As per the Economic Survey Part-2 (the first one was tabled in the Parliament in February), several factors including the appreciation of rupee and farm loan waivers besides transitionary challenges emerging from the Goods and Services Tax (GST) implementation are currently weighing on the economy. Since February 2017, the rupee has appreciated by about 1.5 percent.

Drafted by Chief Economic Advisor Arvind Subramanian, the survey was tabled in the Parliament by Finance Minister Arun Jaitley in the Lok Sabha on the last day of the monsoon session. It states that there may be a slowdown in growth in real activity in indicators such as Gross Domestic Product (GDP), Index of Industrial Production (IIP), credit, investment, and capacity utilisation since first quarter of 2016-17. Going forward, in the third quarter, there may be a further deceleration.

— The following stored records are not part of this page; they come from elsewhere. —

ML-HSE06 predicts that rhombohedral CsCo2SbBr8 in R-3 has an estimated energy band gap of 3.14 eV.
ML-r2SCAN with HSE06's shift predicts that amorphous antimony-selenium-sulfur (37 at.% Sb, 52 at.% Se and 11 at.% S) (remark: a learned potential made the glass; this method failed a lab check) has an estimated optical band gap (Tauc) of 1.39 eV.
ML-r2SCAN+rVV10 gives orthorhombic CsS(101) deposited on cubic Fe(110) (remark: this method failed a lab check) a W_sep of 1.41 J/m2.
ML-HSE06 gives amorphous Si25.1Ta7.8Al4.1O37.8N25.2 (remark: a learned potential made the glass) an estimated Eg (with band tails) of 3.38 eV.
ML-r2SCAN predicts that monoclinic YSc3S6 in P2_1/m has a G-modulus of 42.7 GPa.
ML-r2SCAN predicts that the (105) surface of CuRh2Pt2 in I4/mmm has a surface energy of 1.94 J/m2.
ML-r2SCAN predicts that amorphous cobalt-titanium-phosphorus (55 at.% Co, 29 at.% Ti and 16 at.% P) (remark: a learned potential made the glass) has a mass density ρm of 6.96 g/cm^3.
ML-HSE06+SOC predicts that the junction between Mg0.0625Cd0.0625Hg0.875O and Mg0.3125Zn0.6875O, strained to ZnO (0001) (remark: this method failed a lab check) has a valence band step from the second layer to the first layer of 0.63 eV.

Estimates, from a fitted model

ML-estimated lattice parameter a of Bi$_{1.49}$Sb$_{0.51}$YO$_4$Cl (P4/mmm) at 300 K: 0.384 nm
ML-estimated lattice parameter a of SiV$_2$ (I4/mcm) at 300 K: 0.591 nm
ML-estimated lattice parameter a of Au$_{0.08}$Pd$_{0.92}$Te$_2$ (P$\bar{3}$m1) at 300 K: 0.396 nm
ML-estimated lattice parameter a of Ni$_{0.2}$Cu$_{0.8}$Fe$_2$O$_4$ (Fd$\bar{3}$m) at 300 K: 0.90 nm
- scandium aluminum lanthanum oxide glass (Sc$_{0.48}$Al$_{0.4}$La$_{0.12}$O$_{1.5}$): ML-r2SCAN with HSE06's shift (remark: a learned potential made the glass; this method failed a lab check) predicted Tauc gap 5.7 eV
- Cu(111) on Sr-ended SrZrO3(010) (orthorhombic perovskite structure): ML-r2SCAN+rVV10 with HSE06 band edges Schottky barrier Φ$_n$ 2.1 eV
- (114) SrAuSnF$_7$ surface [Pmmm, orthorhombic], from the bulk band edges: ML-HSE06 hybrid DFT valence band maximum below the vacuum level 7.6 eV
- (001) Rb$_2$AuSn surface [I-4c2, tetragonal]: ML-r2SCAN meta-GGA surface energy per unit area 0.1 J/m^2
- Sb(0001) on top of TiB(210) (FeB structure): ML-r2SCAN+rVV10 (remark: this method failed a lab check) reversible work per unit area to separate the interface into two free surfaces 1.5 J/m^2
- FePdIn$_2$ [Cmcm, orthorhombic]: ML-r2SCAN meta-GGA bulk modulus K 108 GPa
- Sr$_2$HfUGe$_2$Se$_9$ [Pmmn, orthorhombic]: ML-r2SCAN+rVV10 predicted E$_g$ 0.5 eV
- CaSe [P63mc], (11-20) surface: ML-RPBE energy of nitrogen adsorption with the revised Perdew–Burke–Ernzerhof (RPBE) functional 2.0 eV
- TaFe$_6$O$_{15}$ [Amm2, orthorhombic]: ML-r2SCAN+U formation enthalpy -1.5 eV per atom
- P [Cmce], dilute Al solute: ML-r2SCAN+rVV10 heat of solution with respect to the pure elemental solute 0.4 eV
- BaThAs2 [R-3m]: ML-HSE06 hybrid DFT predicted E$_g$ 0.6 eV
- CsKRb2C2O6 [P-1], (110) surface: ML-r2SCAN meta-GGA surface energy per unit area 0.3 J/m^2
- amorphous SiO$_2$/HfO$_2$ gate stack with 10.9×10¹⁴ cations/cm² in its 50% Ta–50% Sc oxide dipole layer: ML-r2SCAN meta-GGA (remark: a learned potential made the glass; this method failed a lab check; the HfO2 is largely crystalline) change in threshold voltage -0.10 V
- SrZr$_3$O [Cmcm, orthorhombic]: ML-r2SCAN meta-GGA G-modulus 37 GPa
- K2Li2TiS4 [P42/mcm]: ML-r2SCAN meta-GGA (remark: without LO-TO splitting) highest phonon wavenumber at q = 0 (without LO–TO splitting) 496 1/cm
- ScCuSiPd$_3$RuRh [F-43m, cubic]: ML-r2SCAN meta-GGA plasma frequency 3.7 eV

| Crystal | Symmetry | Case | Theory | ΔEf [eV] |
|---|---|---|---|---|
| Ga2SbAs | #115 | neutral V_Ga center, Ga-rich | ML-r²SCAN+rVV10 | 2.34 |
{"compound": "KNaO", "space_group": "P4/nmm", "method": "ML-r²SCAN+rVV10", "transverse sound velocity [km s⁻¹]": 2.74}
{"compound": "(10-17) TeS₂ surface", "space_group": "R-3m, rhombohedral", "method": "ML-r²SCAN+rVV10", "predicted energy gap at the surface [eV]": 0.55}
{"compound": "La2Ir2Mn", "space_group": "C2/c", "method": "ML-DFT (r2SCAN)", "hydrostatic bulk modulus [GPa]": 96}
{"compound": "Rh(111) on Ta-ended Ta2B(001) (CuAl2 structure)", "method": "ML-r²SCAN+rVV10", "remark": "this method failed a lab check", "contact angle [deg]": 0}
{"compound": "Ni₁₂In₃Mg₄Y₇C₄", "space_group": "Cmmm, orthorhombic", "method": "ML-DFT (r2SCAN)", "absorptive part of the interband relative permittivity at 0.75 eV": 43.2}
{"compound": "SnSr₄Se₅", "space_group": "I4, tetragonal", "method": "ML-r²SCAN+rVV10 shifted to the HSE06 gap", "double refraction at long wavelengths": 0.075}
{"compound": "MgSmBa₂N₃", "space_group": "P4/mmm, tetragonal", "method": "ML-DFT (r2SCAN)", "remark": "4f moments left out", "magnetic moment [μB per atom]": 0.000}
{"compound": "AuRh₃Mg₄", "space_group": "R-3m, rhombohedral", "method": "ML-DFT (r2SCAN)", "volumetric mass density [g/cm^3]": 8.26}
Crystal, Space group, Case, Theory, Swap energy ΔE_swap for two nearby atoms [eV]
indium(III) molybdate, #60, "In–Mo antisite pair, charge: 0", ML-r2SCAN meta-GGA, 4.96
CdGaAsSe, #160, "Ga–Cd antisite pair, charge: 0", ML-r2SCAN meta-GGA, 0.29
Properties predicted by machine learning for known or invented materials (not calculations).

amorphous Zn85Al15 oxide / ML-r2SCAN+rVV10 (remark: a learned potential made the glass) / Young's modulus: 92 GPa
Th3AsN3 (space group R-3, No. 148) / ML-r²SCAN / electronic dielectric permittivity εel (r2SCAN meta-GGA): 9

Crystal & Symmetry & Method & Daylight through a 10 nm film [%] \\
\hline
ZnRhRu$_2$Sc$_4$ & Pmm2 & ML-r²SCAN & 32.7 \\
La$_3$MnPdGa$_3$ & I4/mmm & ML-r²SCAN & 24.8 \\
CaIr2Si2 & I4/mmm & ML-r²SCAN & 32.6 \\
Al$_6$PtIr$_5$ & Cmmm & ML-r²SCAN & 36.2 \\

Estimates, from a fitted model

Columns: ML-estimated forbidden gap [eV]; ML-estimated bulk modulus [GPa]
orthorhombic HoFe0.33Cr0.67O3 (Pnma) | 2.09 191
Sr2PdTiS6 | 0.90 57
cubic Li0.98Rb0.02Br (Fm-3m) | 7.38 25.5
FeSb1.84Ge0.16Te | 0.30 62
BaAgSeF | 2.49 53
BaEu0.1La0.9AuSe3 | 1.97 47.8
CuInS0.34Se1.66 | 1.02 58
Fe0.2Ca1.8AlPbF9 | 5.03 67
RbYSe2 | 3.23 39.3
Cd0.56Ca0.44O | 3.33 126
NaBe4P3 | 1.68 63
Be(SbS2)2 | 1.85 24.3
rhombohedral Be2Si0.85Te0.15O4 (R-3) | 6.33 175
Ho0.15Yb0.85Mg2Bi2 | 0.21 38.7
Na0.99Ag0.01SbS2O8 | 4.28 28.1
tetragonal Zr0.9Sc0.1O1.9174 (P4_2/nmc) | 5.44 186
Sr2CaO2 | 1.22 46.8
Na4Ag9S12Sb4 | 2.00 29.6
Sc3HSe2O9 | 4.96 70
Cu1.69Al0.9Se1.31 | 1.99 65
CdIn2GeAs4 | 0.45 64
CsKNb4O11 | 3.49 88
Ca4BrCl3O4 | 4.63 35.7
Cs2Sb8Se3 | 1.08 18.4
tetragonal GaCuSe0.31S1.69 (I-42d) | 2.28 88
Cs2Te0.5Se0.5I6 | 1.45 12.7
Cu0.53Fe0.54Cr2.05Se3.8S0.2 | 0.61 71
Sr5TaNb3O15 | 4.02 127
Ga0.7Zn0.3P0.61S0.39 | 2.40 79
GaSb0.12As0.88 | 1.09 71
Na2SiIn2Se6 | 2.64 23.0
Bi1.01Sb0.99Te1.7Se1.3 | 0.20 44.8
Zr impurity in Co at T = 750 K by ML-r2SCAN → free energy of segregation to grain boundaries -0.98 eV
tetragonal Th4AlGe in I422, tetragonal, V_Ge^{×} defect, germanium-rich environment by ML-r2SCAN → defect formation energy 2.91 eV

{"formula": "In3Cu2NiY3", "sg": "No. 189", "xc": "ML-DFT (r2SCAN)", "product of electrical resistivity ρ and carrier mean free path λ [×10⁻¹⁶ Ω m²]": 16.1}
{"formula": "SnCuRhZr", "sg": "No. 8", "xc": "ML-DFT (r2SCAN)", "DOS effective mass m_d* of the conduction band [m_e]": 1.88}
{"formula": "Bi2O6S", "sg": "No. 15", "case": "H at an interstitial site, in the growth that favours it most", "xc": "ML-r2SCAN with HSE06 band edges", "remark": "further charges may be stable", "formation energy at the VBM for charge state +1 [eV]": -1.34}
{"formula": "BiKO3(11-20)", "sg": "No. 163", "case": "from the bulk band edges", "xc": "ML-DFT (r2SCAN)", "electron affinity (EA) [eV]": 5.32}
{"formula": "Sn2SF2", "sg": "No. 11", "xc": "ML-r2SCAN+rVV10", "energy difference between the first and second conduction bands [eV]": 0.37}
{"formula": "Mn3Ni2S8", "sg": "No. 31", "xc": "ML-r2SCAN+U shifted to the HSE06 gap", "zero-frequency electronic refractive index": 3.91}
{"formula": "RaSrAl4O8", "sg": "Imm2", "xc": "ML-DFT (r2SCAN)", "elastic stiffness C13 [GPa]": 56}
{"formula": "Ho4CrMo3O16F4", "sg": "P21/c", "xc": "ML-DFT (r2SCAN)", "volume per atom [A^3/atom]": 13.5}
Output of a DFT surrogate for possibly hypothetical materials:

Calculations on amorphous Zr₀.₆₃K₀.₁₆Si₀.₂₁ with ML-DFT-r2SCAN (remark: a learned potential made the glass) yield an E_form of -0.17 eV/atom.

With ML-DFT-r2SCAN, we obtain for Ir3Ni on amorphous ZrO2 (remark: a learned potential made the glass; this method failed a lab check) an effective work function (EWF) of 4.76 eV.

Ba4MgIn (space group P4/mmm, No. 123); ML-r²SCAN; ⟨ε2^inter⟩ (800–2500 nm) 26.0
Learned estimates of DFT results for possibly hypothetical materials.

With ML-r²SCAN, we obtain for Co alloyed with Pt (T = 450 K) a free energy of segregation to grain boundaries of -0.31 eV.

formula; space group; functional; result
Cu(001) on La2SiO5(100) (X1 oxyorthosilicate structure); -; ML-r2SCAN+rVV10; interfacial separation 2.21 Å
Ti3TaIr12; P4/mmm, #123; ML-r2SCAN; ρ0λ product 10.0 ×10⁻¹⁶ Ω m²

# Estimates from a network trained on simulations for real and hypothetical materials (not simulated directly)

Crystal & Functional & Remark & Unrelaxed interfacial separation energy per unit area [J/m²] \\
\hline
crystalline Mo3TiC4/amorphous HfSiO4 interface & ML-r2SCAN & a learned potential made the glass & 0.76 \\
Nb3Cu/amorphous ZrO2 interface, with 2 O/nm² at the interface & ML-r2SCAN & a learned potential made the glass & 3.33 \\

The survey indicated that fiscal deficit in the country may decline to 3.2 percent of GDP this fiscal from 3.5 percent a year ago. However, going forward, there is scope for monetary easing that will facilitate the economy bounce back quicker. “Cyclical conditions suggest that the policy rate should actually be below… the neutral rate. The conclusion is inescapable that the scope for monetary easing is considerable,” said Subramanian.

DK Srivastava, Chief Policy Advisor, EY India, said: “The mid-term review’s admission of a growth slowdown from the pre-budget Economic Survey projection of an average growth exceeding 7 percent is candid and realistic. Apart from two consecutive although short-term impacts emanating from demonetisation and the GST, the economy continues to suffer from deficient investment and export demand, appreciating rupee, macro implications from farm loan wavers in addition to sectoral problems in the power and telecommunication space. These are expected to weigh down India’s growth pulse in the short-run. We should reach closer to our potential growth exceeding 7.5% in FY19.”

When the Economic Survey in February had projected a growth rate of 6.75-7.5 percent, it had taken several factors into account. These include buoyant exports and even the post demonetisation months that had witnessed relaxed monetary conditions.

However, in the last few months, there are new factors that have come up that signal to a deceleration going forward. These include farm loan waivers, real exchange rate appreciation, increasing stress to balance sheet in power, telecom, agricultural stress and of course all these coupled with challenges from implementation of the GST.